PVTree: Realistic and Controllable Palm Vein Generation for Recognition Tasks
Sheng Shang, Chenglong Zhao, Ruixin Zhang, Jianlong Jin, Jingyun Zhang, Rizen Guo, Shouhong Ding, Yunsheng Wu, Yang Zhao, Wei Jia
TL;DR
PVTree introduces a two-stage palm vein generation framework that builds a 3D palm vascular tree via an improved Constrained Constructive Optimization and renders 2D vein patterns from multiple viewpoints. It enhances intra-class variation through a multi-view projection, depth-aware vein modulation, and an image-to-image translation step (PCE-Palm) to produce realistic vein images. Experimental results show PVTree-generated data can outperform real data for recognition under open-set conditions when identities are sufficiently large, and mixing synthetic with real data yields further gains. By bridging realistic vascular modeling with controllable diversity, PVTree reduces reliance on large real datasets and advances palm vein recognition training with synthetic data.
Abstract
Palm vein recognition is an emerging biometric technology that offers enhanced security and privacy.

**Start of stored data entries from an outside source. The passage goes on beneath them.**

DFT results

[DFT-PBEsol] AlPN2 [R3m] (remark: without LO-TO splitting): top optical phonon = 766 cm⁻¹
[PET-OMat-S (machine-learned potential)] LiScAs2O7 [C2]: volume = 13.0 Å³ per atom
[PET-MAD-S 1.6 (machine-learned potential)] C2 Nb1 Ti1 [P4/mmm, no. 123]: bulk modulus = 246 GPa
[DFT-r2SCAN] InS, sheet, on the lattice of InSe: computed smallest direct gap = 2.404 eV
[MS2] Al3 Ga5 N8 [P3m1, no. 156]: computed band gap = 2.56 eV
[PBE+D3(BJ)] 1T-TaSe2 [P-3m1], -0.75% biaxial strain in the (0001) plane: density of states within about 0.2 eV of the Fermi level = 0.467 states/eV per atom, mean Fermi velocity = 5.971 10⁵ m/s, energy relative to the unstrained cell = 1.472 meV/atom, mean in-plane stress, positive in tension = -1.247 GPa
[rev-vdW-DF2] Mo1 Se3 Te1 W1 [P3m1, no. 156], (0001) biaxial strain, ε = -0.8%: volume = 21.4 Å³ per atom
[vdW-DF] TiCuSb [P63/mmc]: computed band gap = 0.00 eV
[DFT-PBEsol] Na6 S1 Si1 [P6̄m2, no. 187]: density = 1.647 g/cm³, mean distance to the nearest neighbour = 2.910 Å, lattice constant a = 5.070 Å, lattice constant c = 8.970 Å, mean distance from the Si site to its 11 nearest neighbours = 3.108 Å
[DFT-HSE06] KRb3Ni2O4 [Amm2], +1.2% biaxial strain in the (001) plane: net moment = 0.40 μB per atom
[DFT-PBEsol] Cs3RbClI3 [R-3m], -2% biaxial strain in the (10-10) plane: energy relative to the unstrained cell = 2.974 meV/atom, mean in-plane stress, positive in tension = -0.576 GPa
[PET-OMAD-S+D3(BJ) (machine-learned potential)] Al1 As3 Ga2 [P3m1, no. 156], (0001) biaxial strain, ε = +0.8%: energy relative to the unstrained cell = 1.365 meV/atom, mean in-plane stress, positive in tension = 1.210 GPa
First-principles data

| compound | functional | remark | ΔE_max of the proposed path vs. separately adsorbed reactants [eV] |
|---|---|---|---|
| elementary step *H2O + *I → *HI + *OH on the Si-terminated (011) surface of IrSi (b < a < c setting) | optB88-vdW//rev-vdW-DF2 | the same calculation in rev-vdW-DF2 missed its lab check; a lower minimum lies just before the saddle; probably too high; no saddle, and the path may rise further | 0.43 |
ZrSiC2 (space group R3m) | HSE06@PBE | computed bandgap: 1.81 eV
MoSeTe (space group P-3m1), ultrathin sheet, 3-layer slab | HSE06@PBE | computed bandgap: 0.89 eV
beta-MoB2 (space group R-3m), (11-20) surface, 6.0 Å film | LDA | computed bandgap: 0.00 eV; vs measured: bulk MoB2 (phase not stated): band gap = 0 eV (a metal, no gap)
MgSiN2 (space group P3m1) | HSE06@PBE | computed bandgap: 3.01 eV; vs measured: MgSiN2 (wurtzite-type superstructure, orthorhombic, Pna21): band gap = 5.6 eV (powder, X-ray absorption and emission spectroscopy)
B2 nickel monoaluminide, (110) surface, 10.1 Å thin film | RPBE | computed bandgap: 0.00 eV; vs measured: bulk NiAl (CsCl structure, Pm-3m): band gap = 0 eV (metallic, no gap)
AlNbO4 (space group Cmmm), (010) surface, 9.7 Å film | HSE06@PBE | computed bandgap: 3.49 eV
lanthanum niobate (space group P2/c) | r²SCAN | computed bandgap: 3.85 eV; vs measured: LaNbO4 (monoclinic fergusonite, C2/c): band gap = 4.35 eV (powder, UV-vis diffuse reflectance)
MgCdTe2 (space group P3m1) | WC | computed bandgap: 1.43 eV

Computed values

GdRu2P2 (I4/mmm), (101) surface, ending in P over Ru by DFT (r2SCAN) -> moment within spheres of topmost atoms (Gd) 7.06 μB
In2BiS4 (P4/nnc) by r²SCAN+rVV10 -> energy above hull 41 meV/atom, cohesive energy 3.50 eV/atom, density 4.98 g/cm³, formation energy with spin-orbit coupling -0.593 eV/atom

Calculated properties

Formula & Space group & Method & Mean distance from V to its 10 nearest neighbours [Å] \\
\hline
Ta$_5$VSe$_4$ & Cmmm, No. 65 & r2SCAN+rVV10 & 2.792 \\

- InTe, 2D form: DFT-PBE E_vac − E_CBM 4.02 eV
- AlB₂N₂P in P6̄m2, hexagonal, under 2 GPa: DFT (LDA) mean atomic volume 11.9 Å^3/atom
- Al₃CuRh₃Pt in P4mm, tetragonal: PET-OMat-S (machine-learned potential) bulk modulus K 188 GPa
- Fe₁₁Gd₃Si₄ in P6/mmm, hexagonal: PBE+U E_f -0.35 eV/atom
- Mg3ZnS4 in C2/m, +2.4% biaxial strain in the (010) plane: DFT-r2SCAN hole effective mass (harmonic mean over directions) 0.687 mₑ, strain energy 10.43 meV per atom, average in-plane stress (tensile positive) 3.991 GPa
- Zn₅Hg₃S₈ in Pm, monoclinic, under uniaxial strain of +3% in the [010] direction: DFT (LDA) hole effective mass (harmonic mean over directions) 0.260 mₑ, strain energy 3.792 meV per atom, uniaxial tensile stress (negative in compression) 2.009 GPa
- ZrSi7C5Ge3 in Pm: PET-OMat-S (machine-learned potential) (remark: without LO-TO splitting) maximum zone-center phonon frequency (no LO-TO splitting) 869 cm^-1
- YGa₃In₂N₆ in P3m1, trigonal: HSE06@PBE theoretical energy gap 1.58 eV
- Zn₂CdMgS₄ in P3m1, trigonal: mBJ hole effective mass (harmonic mean over directions) 0.793 mₑ
- Cu₅Ni₃ in P2/m, monoclinic, biaxial ε∥ = +1.5%, (010) plane: EAM (force field) mean atomic volume 11.9 Å^3/atom
- Sr3NbV2O9 in P1: PBE+U mean atomic volume 13.1 Å^3/atom
- GeSiC₂ in P4̄m2, tetragonal, biaxial ε∥ = -0.75%, (001) plane: DFT-PBE cell length a 3.154 Å, unit cell dimension c 4.508 Å, volumetric mass density 4.619 g/cm³, avg. NN distance rNN 1.921 Å, shortest Si–neighbor distance in the first coordination shell 1.902 Å, first-shell Si bond distance (max.) 1.902 Å
- NaLi7O4 in Cm, +1% biaxial strain in the (010) plane, other dimensions held: revTPSS (remark: doubtful) hole effective mass (harmonic mean over directions) 2.342 mₑ
- Ni₂Fe in Cmmm, orthorhombic: DFT-PBE DOS within ~0.4 eV of EF 0.872 states/eV per atom, degree of spin polarisation around EF -60.98 %, largest on-site spin moment 2.805 μB, ΔE relative to the I4/mmm configuration -20.95 meV per atom
- In₂Ni₃Pd₃Sb₂ in Pmm2, orthorhombic: LAK (remark: doubtful: it includes the strain energy of another functional's geometry) E_f -0.10 eV/atom
- CuAu-ordered GaInSb₂ in P4̄m2, tetragonal: PBE+D4 (remark: doubtful: it includes the strain energy of another functional's geometry) ΔE relative to R3̄m -70.12 meV per atom
- Se in P3₁21, trigonal, under uniaxial strain of +1.5% in the [0001] direction: PBEsol+D3(BJ) strain energy 1.395 meV per atom, uniaxial tensile stress (negative in compression) 1.339 GPa
- Al₅Nb in P3̄m1, trigonal: DFT-r2SCAN lowest q = 0 optical phonon frequency ν_opt (minus sign if imaginary) 26.93 cm^-1
- Nb₂SrBaO₆ in Fm3̄m, cubic: DFT-r2SCAN E_f -3.10 eV/atom
- PbGaCu₆ in Pmm2, orthorhombic: PET-OMAD-S (machine-learned potential) (remark: without LO-TO splitting) maximum zone-center phonon frequency (no LO-TO splitting) 225 cm^-1
- TiWN2 in P3m1: DFT-PBEsol E_f -1.14 eV/atom
- SnGeSe₄, 2D form: HSE06@PBE theoretical energy gap 0.78 eV
- HgMnSe₂ in Cm, monoclinic: LDA+U largest on-site spin moment 4.465 μB
- RuLiF₆ in R3̄, rhombohedral: DFT-PBE mean atomic volume 13.8 Å^3/atom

{"compound": "I-42d CdSiAs2(110) on F-43m BeTe(110)", "method": "r2SCAN+rVV10", "remark": "not checked against measurements", "valence band lineup (CdSiAs2 measured from BeTe) [eV]": 0.00, "conduction band lineup (CdSiAs2 measured from BeTe) [eV]": -0.92}
{"compound": "film of orthorhombic perovskite GdGaO3(001) on palmierite-type Ba3V2O8(01-12)", "method": "r2SCAN+rVV10 with HSE06 band edges", "remark": "4f levels left out", "valence band lineup (GdGaO3 measured from Ba3V2O8) [eV]": 0.71, "conduction band lineup (GdGaO3 measured from Ba3V2O8) [eV]": 1.19}
{"compound": "film of cubic TiPtSn(110) on trigonal Te(10-10)", "method": "r2SCAN+rVV10 with HSE06 band edges", "valence band lineup (TiPtSn measured from Te) [eV]": -0.31, "conduction band lineup (TiPtSn measured from Te) [eV]": 0.49}
{"compound": "Pnma Ca2Ge(001) on P4/nmm LaSF(001)", "method": "r2SCAN+rVV10 with HSE06 band edges", "valence band lineup (Ca2Ge measured from LaSF) [eV]": 2.71, "conduction band lineup (Ca2Ge measured from LaSF) [eV]": 1.05}
{"compound": "film of cubic SiGe(110) on monoclinic ScAl3N4(010) [wurtzite (11-20)]", "method": "r2SCAN+rVV10 with HSE06 band edges", "valence band lineup (SiGe measured from ScAl3N4) [eV]": 2.78, "conduction band lineup (SiGe measured from ScAl3N4) [eV]": -1.25}
{"compound": "film of cubic SrO(100) on cubic HfO2(111)", "method": "r2SCAN+rVV10 with HSE06 band edges", "valence band lineup (SrO measured from HfO2) [eV]": 2.72, "conduction band lineup (SrO measured from HfO2) [eV]": 2.06}
{"compound": "film of cubic AlP(110) on tetragonal ZnSnP2(110)", "method": "r2SCAN+rVV10 with HSE06 band edges", "remark": "not checked against measurements", "valence band lineup (AlP measured from ZnSnP2) [eV]": -0.87, "conduction band lineup (AlP measured from ZnSnP2) [eV]": -0.32}
{"compound": "film of cubic ZnS(110) on cubic CuCl(110)", "method": "r2SCAN+rVV10", "remark": "not checked against measurements", "valence band lineup (ZnS measured from CuCl) [eV]": -1.52, "conduction band lineup (ZnS measured from CuCl) [eV]": 0.30}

First-principles data

| Formula | Symmetry | System | Functional | Work function [eV] |
|---|---|---|---|---|
| tetragonal HfScN2(001) surface | P4/mmm, no. 123 | HfN termination above ScN | DFT (r2SCAN) | 1.88 |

{"formula": "La2MgRh3P4", "sg": "P-4m2", "xc": "DFT (r2SCAN)", "mean interband ε2 from 800 to 2500 nm": 22}
{"formula": "tetragonal OsRuThGe2", "sg": "I-4m2", "xc": "DFT (r2SCAN)", "states at Fermi level with spin-orbit coupling [per eV per atom]": 0.47}
{"formula": "Nb11W", "sg": "Immm", "xc": "DFT (r2SCAN)", "elastic constant (C44) [GPa]": 19.2, "elastic constant (C55) [GPa]": 12.4, "elastic constant (C66) [GPa]": 63.4}
{"formula": "monoclinic Ni7Zr3As4", "sg": "C2/m", "xc": "DFT (r2SCAN)", "interband ε2 (0.5 eV)": 53, "interband ε2 (0.75 eV)": 33, "interband ε2 (1 eV)": 29, "interband ε2 (1.25 eV)": 28, "interband ε2 (1.5 eV)": 25, "interband ε2 (2 eV)": 20}
{"formula": "hexagonal Al2Pd4YLa", "sg": "P-6m2", "xc": "DFT (r2SCAN)", "states at the Fermi level [per eV per atom]": 0.46}
{"formula": "orthorhombic ZnNdCsTe3", "sg": "Cmcm", "xc": "r2SCAN+rVV10", "bulk over shear modulus": 1.71, "longitudinal sound speed [km/s]": 2.65, "transverse sound speed [km/s]": 1.52, "mean sound speed [km/s]": 1.69, "Debye temperature [K]": 151, "minimum lattice thermal conductivity [W/(m K)]": 0.29}
{"formula": "orthorhombic Ag2KRbBr4", "sg": "I222", "xc": "r2SCAN+rVV10", "distance to the next valence band [eV]": 1.05}
{"formula": "orthorhombic IrTiSc", "sg": "Pnma", "xc": "DFT (r2SCAN)", "states at the Fermi level per eV per atom of its element (Sc 3d)": 0.82, "states at the Fermi level per eV per atom of its element (Ti 3d)": 1.10, "states at the Fermi level per eV per atom of its element (Ir 5d)": 0.18}
{"formula": "rhombohedral MgLa4", "sg": "R-3m", "xc": "DFT (r2SCAN)", "mean Bader charge (La) [e]": 0.21, "mean Bader charge (Mg) [e]": -0.85}
{"formula": "trigonal VZnLiF6", "sg": "P321", "xc": "r2SCAN+U", "magnetisation [T]": 0.24}
{"formula": "orthorhombic Pd4Mg4Sc3", "sg": "Immm", "xc": "DFT (r2SCAN)", "absorption of a small sphere in water (400 to 700 nm) [μm²/μm³]": 29, "absorption of a small sphere in water (700 to 1350 nm) [μm²/μm³]": 3.9}
{"formula": "CsMgSbCl6", "sg": "P312", "xc": "r2SCAN+rVV10", "nearest neighbours (Mg–Cl) [Å]": 2.51, "nearest neighbours (Sb–Cl) [Å]": 2.66, "nearest neighbours (Cs–Cl) [Å]": 3.43}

DFT results

Cd1 Hg1 Mg2 Se4 [Pm], under biaxial strain of +1% in the (100) plane; GGA-PBEsol (remark: doubtful); average ε_∞ 6.504; n_∞ (orientational average) 2.550
Sr2GeO4 (strontium orthogermanate) [Ama2]; r²SCAN; volume 15.5 Å^3/atom
Mn2P (dimanganese phosphide) [I4/mcm]; r²SCAN; volume 10.6 Å^3/atom; vs measured: Mn2P (P-62m): volume = 12.26 Å³/atom (diffraction)
Cd1 K2 Mg1 Sb2 [P-4m2]; GW (G₀W₀@r2SCAN); calculated E_g (direct) 1.294 eV
Ba1 Ga4 Ge3 [P4/mmm]; GGA-PBEsol; volume 21.3 Å^3/atom
Co1 Nb1 Ti4 [P4/mmm]; r²SCAN; near-Fermi-level density of states (DOS, window half-width ≈ 0.4 eV) 1.075 states/eV per atom; spin polarisation near the Fermi level 2.92 %; maximum local spin moment 1.175 Bohr magnetons
Be1 O2 Rb2 [I4/mmm]; PBE0; calculated E_g (direct) 4.819 eV
Al4 Ba1 Zn3 [P4/mmm]; GGA-PBEsol; lowest zone-centre optic mode frequency (negative when imaginary) 82.50 cm⁻¹; phonon contribution to the basal-plane electrical resistivity at 300 K 9.518 μΩ-cm; phonon-limited resistivity along the c axis at 300 K 34.71 μΩ-cm; EPC constant λ 0.327; electronic MFP λ_e (T = 300 K) 12.67 nm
Simulation summary

formula; space group; functional; atomic volume [Å^3/atom]
IrB₂; C2/m, monoclinic; r2SCAN+rVV10; 9.4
{"compound": "alpha-CdO4U", "system": "ε_biax = +1.5% in the (0001) plane", "method": "mBEEF", "calculated minimum vertical band gap [eV]": 2.351}
{"compound": "C5H5NTe3", "space_group": "P-1, #2", "method": "HSE06+D3(BJ)", "calculated minimum vertical band gap [eV]": 1.036}
{"compound": "CdPbRb4SnZn", "space_group": "Cm, #8", "method": "r2SCANh", "calculated minimum vertical band gap [eV]": 1.021}
{"compound": "ordered Cu2Cd0.5Hg0.5SnTe4", "space_group": "Amm2, #38", "system": "P = 2 GPa", "method": "SCAN0", "calculated minimum vertical band gap [eV]": 1.141}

ordered MgS0.8Te0.2 in I-4m2, tetragonal was studied in PET-OMat-S (machine-learned potential), where its GH equals 17.39 GPa, its Young's modulus E in the Hill approximation equals 46.63 GPa, its C11 equals 78.74 GPa, its C12 equals 27.78 GPa, its C13 equals 41.41 GPa and its C33 equals 60.06 GPa. ordered CdSe0.25Te0.75 in P-4m2, tetragonal was studied in DFT-PBEsol (remark: doubtful), where its average volume per atom equals 32.7 Å^3/atom. Within WC, MnFeTi2O6 in R3 is found to have a computed band gap Eg of 0.00 eV. Within HSE06@PBE, corundum-type Mg4Ta2O9 in P-3c1 (+2.4% biaxial strain in the (11-20) plane) is found to have a computed band gap Eg of 6.17 eV. Within MACE-MPA-0 (machine-learned potential), Ni2In-type Cu2In is found to have an average volume per atom of 15.5 Å^3/atom. ordered RbCl0.6Br0.4 in Immm, orthorhombic was studied in DFT-PBEsol, where its average volume per atom equals 37.1 Å^3/atom. Ca3O2Se in I4/mmm, tetragonal was studied in DFT-PBEsol, where its conduction-band effective mass equals 0.34 mₑ. Sc3Al2InN6 in P-1, triclinic (P-1-type order, 43% pairs of dissimilar atoms) was studied in PET-OMAD-S (machine-learned potential), where its average volume per atom equals 10.5 Å^3/atom. double perovskite Cs2InSbBr6 was studied in DFT-PBE, where its average volume per atom equals 41.5 Å^3/atom. Within DFT-PBEsol, BiNi in P6_3/mmc, hexagonal (fixed BiPd cell) is found to have a total magnetic moment per atom of 0.00 μ_B/atom. Within revTPSS, ordered Ba0.5Ca0.5RuO3 in Amm2, orthorhombic is found to have a total magnetic moment per atom of 0.39 μ_B/atom. Within PET-OMat-S+D3(BJ) (machine-learned potential), ordered Ge1.5Si1.5N4 in Imm2, orthorhombic is found to have an average volume per atom of 9.1 Å^3/atom. Within DFT-PBE, ordered Cd0.5Zn0.5Se in R3m, rhombohedral is found to have an average volume per atom of 26.6 Å^3/atom. PbZnO2 in P4mm, tetragonal was studied in DFT (LDA) (remark: doubtful: it includes the strain energy of another functional's geometry), where its heat of formation equals -1.23 eV atom⁻¹. NbMo in Cmmm, orthorhombic (strained +1.5% in shear between [010] and [100]) was studied in WC, where its density of states within about 0.2 eV of the Fermi energy equals 0.637 states/eV per atom and its average band velocity magnitude at EF equals 7.519 10⁵ m/s. Within DFT-PBEsol, KGaSe2 in I-42d (+0.8% biaxial strain in the (001) plane) is found to have an average volume per atom of 28.5 Å^3/atom.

amorphous InGaZnO4 of low density (4.75 g/cm³), O atom (bonded to 1 In, 1 Ga and 1 Zn; to 2 In and 1 Ga without the defect; 3.34 Å from the defect) at an O vacancy (charge 0; the missing O was bonded to 3 In and 1 Ga; nearest metals In at 1.6 Å, In at 2.2 Å, In at 2.5 Å, Ga at 2.6 Å and Zn at 3.4 Å); HSE06 on r2SCAN geometries (remark: such values missed their lab check; a learned potential made the glass); quadrupole coupling C_Q of ¹⁷O: 4.64 MHz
Simulation summary

MnCrO3 (space group #2)
functional: r²SCAN+U
ΔE to next VB (same spin): 0.37 eV

PbAm2O2 (space group I4/mmm)
functional: r²SCAN
absorptive part of the interband relative permittivity at 0.5 eV: 34
absorptive part of the interband relative permittivity at 0.75 eV: 32
absorptive part of the interband relative permittivity at 1 eV: 26
absorptive part of the interband relative permittivity at 1.25 eV: 17
absorptive part of the interband relative permittivity at 1.5 eV: 9.9
absorptive part of the interband relative permittivity at 2 eV: 3.2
Computed values

compound, symmetry, functional, isotropic Eliashberg Tc [K]
ordered Na₀.₅Li₀.₅C₆, "Immm, #71", isotropic Eliashberg theory in PBEsol, 0.7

However, acquiring sufficient palm vein data for training deep learning-based recognition models is challenging due to the high costs of data collection and privacy protection constraints. This has led to a growing interest in generating pseudo-palm vein data using generative models. Existing methods, however, often produce unrealistic palm vein patterns or struggle with controlling identity and style attributes. To address these issues, we propose a novel palm vein generation framework named PVTree. First, the palm vein identity is defined by a complex and authentic 3D palm vascular tree, created using an improved Constrained Constructive Optimization (CCO) algorithm. Second, palm vein patterns of the same identity are generated by projecting the same 3D vascular tree into 2D images from different views and converting them into realistic images using a generative model. As a result, PVTree satisfies the need for both identity consistency and intra-class diversity. Extensive experiments conducted on several publicly available datasets demonstrate that our proposed palm vein generation method surpasses existing methods and achieves a higher TAR@FAR=1e-4 under the 1:1 Open-set protocol. To the best of our knowledge, this is the first time that the performance of a recognition model trained on synthetic palm vein data exceeds that of the recognition model trained on real data, which indicates that palm vein image generation research has a promising future.